In the study, Purtell and Gershoff measured the academic abilities of students by comparing achievement tests taken by the students in the fifth grade to achievement tests taken by the same students in eighth grade.

The study, which included about 11,740 students, were tested in the subjects of reading/literacy, mathematics and science in both fifth and eighth grades. The students were also asked to complete a fast food consumption survey in fifth grade.

“Our findings suggest there is a link between the food children eat and how they are learning in school, with worse food inputs linked with worse achievement gains,” Gershoff said.

According to the study, less than a third of the children said they had not eaten fast food during the week before they completed the questionnaire. Ten percent said they ate fast food every day and another 10 percent said they ate fast food four to six times a week.

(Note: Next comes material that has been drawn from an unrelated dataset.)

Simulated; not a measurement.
{"formula": "Ca2PdGe3", "space_group": "P6/mmm", "property": "surface energy and work function", "of": {"face": "(1 0 -1 0)", "termination": "half a plane of Ca, with 2 Ge at 1.22 Å beneath it as cut"}, "method": {"name": "r²SCAN on a slab", "program": "dft", "known_error": "In our r²SCAN tests, work functions were 0.2 eV too low on average and up to 0.7 (37 faces of 16 crystals), and five elements' mean surface energies within 21% of measurement; compounds' are untested."}, "notes": ["The surface stress is rough: in our test on one face of a metal, it went from 0.8 to 1.9 N/m with the mesh and the thickness.", "The cut leaves half of one plane on each side, and a face that ends in a whole plane can have very different values.", "The cut breaks 28.0 Ca–Ge (3.23 Å), 5.6 Ca–Pd (3.23 Å) and 5.6 Ge–Ge (2.45 Å) bonds per nm², for the two new faces together.", "The slab is bare and stoichiometric. A learned potential (PET-OMat) chose its cut and starting positions, from which r²SCAN relaxed it. A reconstruction may have been missed, and no other thickness was tried."], "values": {"surface_energy_J_per_m2": 1.21, "work_function_eV": 2.44, "tensile_surface_stress_averaged_over_directions_N_per_m": 0.7, "outer_atoms_move_out_from_slab_middle_A": {"Ca": 0.03}}, "structure": {"cell": {"a": 8.489, "c": 4.2}, "sites": [["Ca", "1a", 0, 0, 0], ["Ca", "3f", 0.5, 0, 0], ["Pd", "2d", "1/3", "2/3", 0.5], ["Ge", "6m", 0.1665, 0.333, 0.5]], "relaxed_in": "r²SCAN", "starting_structure": "a calculated one from the Open Quantum Materials Database", "slab": {"atoms": 48, "thickness_A": 14.7, "surface_cell": {"a": 8.49, "b": 8.4, "gamma": 90.0}}}, "ground_state": {"method": "r²SCAN", "program": "dft", "energy_above_hull_meV_per_atom": 0, "magnetic_order": "none"}, "notes_on_the_results": {"notes": ["Another cut of this face gives 1.31 J/m², as the mean of its two sides.", "Another cut of this face gives 1.26 J/m²."]}, "run_times": {"this_property": ["The learned potential PET-OMat, first guess at the structure, which DFT may not use (12 atoms): 10 s on 4 vCPUs (AMD EPYC).", "The learned potential PET-OMat, screening and relaxations of candidate slabs, 3 runs (at most 112 atoms): from 1.8 min (1 face) to 4.0 min (10 faces) on 16 vCPUs (AMD EPYC), summing to 7.7 min.", "r²SCAN relaxation in a fixed cell, 6 runs (cell with vacuum): from 39 s (24 atoms, 45 k-points, 4 steps) to 4.9 min (72 atoms, 15 k-points, 7 steps) on 16 vCPUs (AMD EPYC), summing to 11 min.", "r²SCAN single point, 11 runs: from 26 s (12 atoms, 832 k-points) to 4.8 min (72 atoms, 28 k-points, cell with vacuum) on 16 vCPUs (AMD EPYC), summing to 14 min.", "Together these used 8.7 vCPU-hours.", "These runs were for 6 cuts of its faces together."]}}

0.145, 12.554], [-4.704, -4.009, 12.573], [-2.182, 3.261, 13.666], [-3.441, -0.374, 13.679], [-4.143, 1.905, 13.922], [-1.118, -0.907, 13.925], [-5.067, -2.121, 13.924], [-2.885, -2.439, 15.109], [-5.501, 0.182, 15.112], [-1.933, 1.139, 15.123], [-3.435, -0.378, 16.113], [-2.175, 3.261, 16.105], [-4.714, -4.001, 15.686], [-5.096, -1.949, 16.724], [-3.985, 1.852, 16.662], [-1.245, -1.019, 16.72], [-1.884, 1.121, 17.74], [-5.512, 0.268, 17.691], [-2.946, -2.503, 17.69], [-3.495, -0.423, 18.725], [-2.194, 3.332, 18.721], [-4.675, -4.015, 18.203], [-5.19, -1.998, 19.445], [-3.869, 1.809, 19.442], [-1.292, -0.922, 19.442], [-1.807, 1.095, 20.685], [-5.546, 0.29, 20.161], [-2.986, -2.5, 20.158], [-3.538, -0.42, 21.192], [-2.23, 3.354, 21.189], [-4.599, -4.042, 21.14], [-5.238, -1.901, 22.166], [-3.759, 1.77, 22.218], [-1.389, -0.971, 22.16], [-1.772, 1.081, 23.198], [-5.568, 0.361, 22.778], [-3.048, -2.544, 22.774]]}, "structure_relaxed_in_r2scan": {"lattice_angstrom": [[-1.259, 6.541, 0.0], [-5.035, -4.361, 0.0], [-1.07, -2.603, 38.838]], "species": ["Ni", "Ni", "Ni", "V", "V", "V", "Ni", "Ni", "Ni", "Ga", "Ga", "Ga", "H", "H", "H", "H", "H", "H", "H", "C", "C", "C", "C", "C", "C", "C", "C", "C", "C", "C", "C", "C", "C", "C", "C", "C", "C", "C", "C", "C", "C", "C", "C", "C", "C", "C", "C", "C", "C", "C", "C", "C", "C", "C", "C", "C", "C", "C", "C", "C", "C", "C", "C", "C", "C", "C", "C", "C", "C", "C", "C", "C", "C", "C", "C", "C", "C", "C", "C", "C", "C", "C", "C", "C", "C", "C", "C", "C", "C", "C", "C", "C", "C", "C", "C", "C", "C", "C", "C", "C", "C", "C", "C", "C", "C", "C", "C", "C", "C", "C", "C", "C", "C", "C", "C", "C", "C", "C", "C", "C", "C", "C", "C", "C", "C", "C", "C", "C", "C", "C", "C", "C", "C", "C", "C", "C", "C", "C", "C", "C", "C", "C", "C", "C", "C", "H", "H", "H", "H", "H", "H", "H", "Ga", "Ga", "Ga", "Ni", "Ni", "Ni", "V", "V", "V", "Ni", "Ni", "Ni", "Ga", "Ga", "Ga", "Ni", "Ni", "Ni", "V", "V", "V", "Ni", "Ni", "Ni", "Ga", "Ga", "Ga", "Ni", "Ni", "Ni", "V", "V", "V", "Ni", "Ni", "Ni", "Ga", "Ga", "Ga"], "cartesian_positions_angstrom": [[-6.211, 1.73, -15.049], [-2.562, 2.088, -15.049], [-3.488, -1.455, -15.074], [-4.289, 0.608, -13.897], [-2.585, 4.338, -13.909], [-5.394, -2.58, -13.896], [-1.989, 0.064, -13.602], [-4.508, 2.966, -13.603], [-5.754, -0.67, -12.55], [-6.225, 1.688, -12.496], [-2.548, 2.13, -12.496], [-3.481, -1.457, -12.5], [-1.258, 5.08, -9.556], [-1.263, 0.726, -9.566], [-3.782, 0.73, -9.561], [-2.518, 2.909, -9.562], [-2.516, -1.453, -9.56], [-5.035, 2.909, -9.563], [-5.037, -1.451, -9.558], [-1.261, 5.085, -8.452], [-1.262, 0.728, -8.462], [-3.78, 0.729, -8.458], [-2.52, 2.907, -8.458], [-2.521, -1.454, -8.455], [-5.035, 2.908, -8.459], [-5.038, -1.456, -8.455], [-1.261, -0.725, -7.972], [-5.038, 1.455, -7.97], [-2.52, 1.454, -7.972], [-3.778, 3.634, -7.97], [-5.037, -2.911, -7.971], [-1.261, 3.631, -7.968], [-3.78, -0.725, -7.971], [-5.037, 1.454, -6.422], [-1.261, -0.73, -6.423], [-3.78, 3.635, -6.422], [-2.52, 1.453, -6.424], [-5.037, -2.907, -6.423], [-1.26, 3.634, -6.42], [-3.777, -0.725, -6.422], [-1.261, 2.179, -5.909], [-2.52, 4.359, -5.909], [-1.262, 6.541, -5.912], [-5.036, 0.0, -5.909], [-3.778, 2.18, -5.912], [-3.779, -2.179, -5.91], [-2.517, 0.0, -5.909], [-2.518, 4.36, -4.366], [-5.037, 0.001, -4.367], [-1.26, 2.181, -4.366], [-6.295, 2.181, -4.369], [-3.777, -2.18, -4.367], [-2.518, -0.0, -4.366], [-3.78, 2.18, -4.369], [-5.036, -1.453, -3.854], [-1.26, 5.089, -3.854], [-3.777, 0.727, -3.854], [-5.037, 2.908, -3.854], [-1.259, 0.728, -3.854], [-2.521, 2.905, -3.854], [-2.517, -1.454, -3.854], [-5.036, -1.454, -2.313], [-1.259, 5.088, -2.313], [-3.777, 0.727, -2.313], [-5.036, 2.907, -2.313], [-1.259, 0.727, -2.313], [-2.518, 2.907, -2.313], [-2.518, -1.454, -2.313], [-3.777, -0.727, -1.799], [-5.036, 1.454, -1.799], [-2.518, 1.454, -1.799], [-3.777, 3.634, -1.799], [-5.036, -2.907, -1.799], [-1.259, 3.634, -1.799], [-1.259, -0.727, -1.799], [-3.777, -0.727, -0.257], [-5.036, 1.454, -0.257], [-2.518, 1.454, -0.257], [-3.777, 3.634, -0.257], [-5.036, -2.907, -0.257], [-1.259, 3.634, -0.257], [-1.259, -0.727, -0.257], [-2.518, 0.0, 0.257], [-3.777, 2.18, 0.257], [-1.259, 2.18, 0.257], [-2.518, 4.361, 0.257], [-3.777, -2.18, 0.257], [-5.036, 0.0, 0.257], [-1.259, 6.541, 0.257], [-2.518, 0.0, 1.799], [-3.777, 2.18, 1.799], [-1.259, 2.18, 1.799], [-2.518, 4.361, 1.799], [-3.777, -2.18, 1.799], [-5.036, 0.0, 1.799], [-1.259, 6.541, 1.799], [-1.259, 0.727, 2.313], [-2.518, 2.907, 2.313], [-5.036, -1.454, 2.313], [-1.259, 5.088, 2.313], [-2.518, -1.454, 2.313], [-3.777, 0.727, 2.313], [-5.036, 2.907, 2.313], [-1.259, 0.726, 3.854], [-2.519, 2.908, 3.854], [-5.035, -1.453, 3.853], [-1.258, 5.086, 3.854], [-2.516, -1.455, 3.854], [-3.777, 0.726, 3.853], [-5.037, 2.908, 3.854], [-5.035, 1.454, 4.366], [-1.257, -0.728, 4.368], [-3.778, 3.633, 4.369], [-3.774, -0.728, 4.367], [-5.036, -2.906, 4.368], [-1.258, 3.633, 4.368], [-2.518, 1.454, 4.366], [-1.256, -0.728, 5.911], [-5.033, 1.452, 5.909], [-3.776, 3.633, 5.912], [-2.517, 1.452, 5.909], [-3.774, -0.728, 5.91], [-1.258, 3.635, 5.911], [-5.034, -2.908, 5.911], [-3.775, 2.178, 6.423], [-2.515, -0.001, 6.422], [-3.774, -2.181, 6.423], [-6.291, 2.179, 6.422], [-5.033, -0.001, 6.422], [-1.258, 2.18, 6.422], [-2.516, 4.359, 6.424], [-6.294, 2.179, 7.969], [-5.035, -0.002, 7.971], [-2.517, -0.001, 7.97], [-3.776, -2.183, 7.971], [-1.258, 2.18, 7.97], [-3.776, 2.181, 7.971], [-2.516, 4.36, 7.972], [-1.258, 5.087, 8.457], [-1.258, 0.726, 8.456], [-2.516, -1.455, 8.458], [-5.034, -1.455, 8.46], [-2.516, 2.906, 8.457], [-5.037, 2.904, 8.458], [-3.776, 0.727, 8.456], [-1.262, 5.091, 9.561], [-2.515, -1.454, 9.563], [-5.034, -1.456, 9.564], [-2.515, 2.905, 9.561], [-1.252, 0.724, 9.56], [-5.038, 2.902, 9.561], [-3.778, 0.73, 9.56], [-2.872, -2.444, 12.54], [-1.94, 1.142, 12.547], [-5.49, 0.176, 12.541], [-4.7, -4.006, 12.594], [-2.171, 3.26, 13.649], [-3.432, -0.379, 13.65], [-4.096, 1.889, 13.954], [-1.131, -0.922, 13.943], [-5.062, -2.097, 13.943], [-2.858, -2.404, 15.095], [-5.504, 0.135, 15.095], [-1.933, 1.139, 15.12], [-3.442, -0.368, 16.125], [-2.186, 3.257, 16.125], [-4.678, -4.014, 15.617], [-5.091, -1.992, 16.655], [-3.999, 1.855, 16.683], [-1.218, -0.989, 16.654], [-1.886, 1.122, 17.736], [-5.53, 0.249, 17.69], [-2.95, -2.478, 17.69], [-3.505, -0.415, 18.75], [-2.207, 3.332, 18.75], [-4.687, -4.012, 18.12], [-5.205, -2.029, 19.443], [-3.875, 1.811, 19.443], [-1.286, -0.89, 19.443], [-1.804, 1.093, 20.766], [-5.543, 0.291, 20.135], [-2.986, -2.504, 20.134], [-3.541, -0.44, 21.194], [-2.22, 3.374, 21.194], [-4.605, -4.041, 21.149], [-5.273, -1.93, 22.231], [-3.751, 1.768, 22.203], [-1.4, -0.927, 22.231], [-1.812, 1.096, 23.268], [-5.564, 0.366, 22.76], [-3.049, -2.55, 22.76]]}}], "notes_on_the_results": {"notes": ["at hole barriers under 0.59 eV the Fermi level is inside r²SCAN's own valence band, whose holes may hold the barrier up", "the search could add or remove atoms at the chemical potentials given, as if from a reservoir, and the interface energy includes what that gained; had the two crystals been their only source, with pure elements left over, the same cells would give 0.55 J/m², or less if those elements reacted in turn"]}, "run_times": ["structure search with the learned potential PET-MAD, 3 runs (191 to 272 atoms): 1,534 to 1,957 s each on 16 vCPUs (AMD EPYC).", "r²SCAN relaxation in our DFT code, 2 runs (191 to 205 atoms): 161 to 599 s each on 16 vCPUs (AMD EPYC, Intel Xeon).", "r²SCAN single point in our DFT code, 2 runs (191 to 205 atoms): 1,843 to 2,226 s each on 16 vCPUs (Intel Xeon)."]}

A little more than half of the children said they ate fast food one to three times in the previous week.

“Our results showed that fast food consumption, especially frequent consumption, predicted lower academic growth in all three subjects,” Purtell said.

Purtell said “frequent consumption” meant that the children ate fast food more than four times a week, and that students who ate the most fast food had test score gains that were about 20 percent lower than non-fast-food-eaters.

Although the children who frequently ate fast food had lower academic growth compared to non-eaters in all three achievement areas, children who only ate fast food one to three times a week only scored lower compared to non-eaters in the subject of mathematics, the study said.

The study also examined other possible influences on students’ test scores, such as the amount of time the children spent exercising each day, the amount of television they watched each day, what other food the children ate, the family’s socioeconomic status and the characteristics of the children’s neighborhoods.

However, despite taking these factors into account, the results remained, which Gershoff said supported the argument that a diet consisting of fast food impacts both the physical and mental well-being of students.

“My colleague Kelly Purtell and I were interested in whether fast food has impacts on children beyond their physical health and obesity,” she said. “There has been a steep increase in how often children eat fast food in the last few decades, but very little research on how this large change in children’s daily habits might affect how well they do in school.”

Purtell said the study does not prove that fast food consumption causes lower academic growth, but she wants to continue her research.

“I think that we need to understand more about the food children are consuming and why children are eating what they’re eating,” she said. “We need to know more about why these patterns show up.”

Purtell said the results of the study are applicable to college students, but there has not been any research conducted yet with adult subjects.

“We don’t know exactly how fast food impacts adults quite yet,” Purtell said.

Gerhoff said she hopes that the study encourages students to make conscious healthy eating choices.

“(The study results) suggest that students who limit how often they eat fast food may perform better in their classes,” she said. “Brains need healthy food, just like bodies do.”

Janele Bayless, a wellness coordinator at the OSU Student Wellness Center, said fast-food consumption might be a cause of sluggishness and reduced performance in school.

“If students are making some fast-food choices, lacking in nutrients, their brains and bodies may not be working as efficiently and effectively,” Bayless said.

Bayless added that although fast-food consumption might impact student test scores and grades, there are a variety of other factors that influence a student’s academic performance, and an individual’s health is determined by the choices he or she makes.

“Students who experience a lot of stress may not be getting the sleep they need or being as physically active, which could impact overall health and their schooling,” she said. “The good news is that more fast food places and restaurants are offering healthier choices. There are options out there, that are up to each individual, but there are more choices.”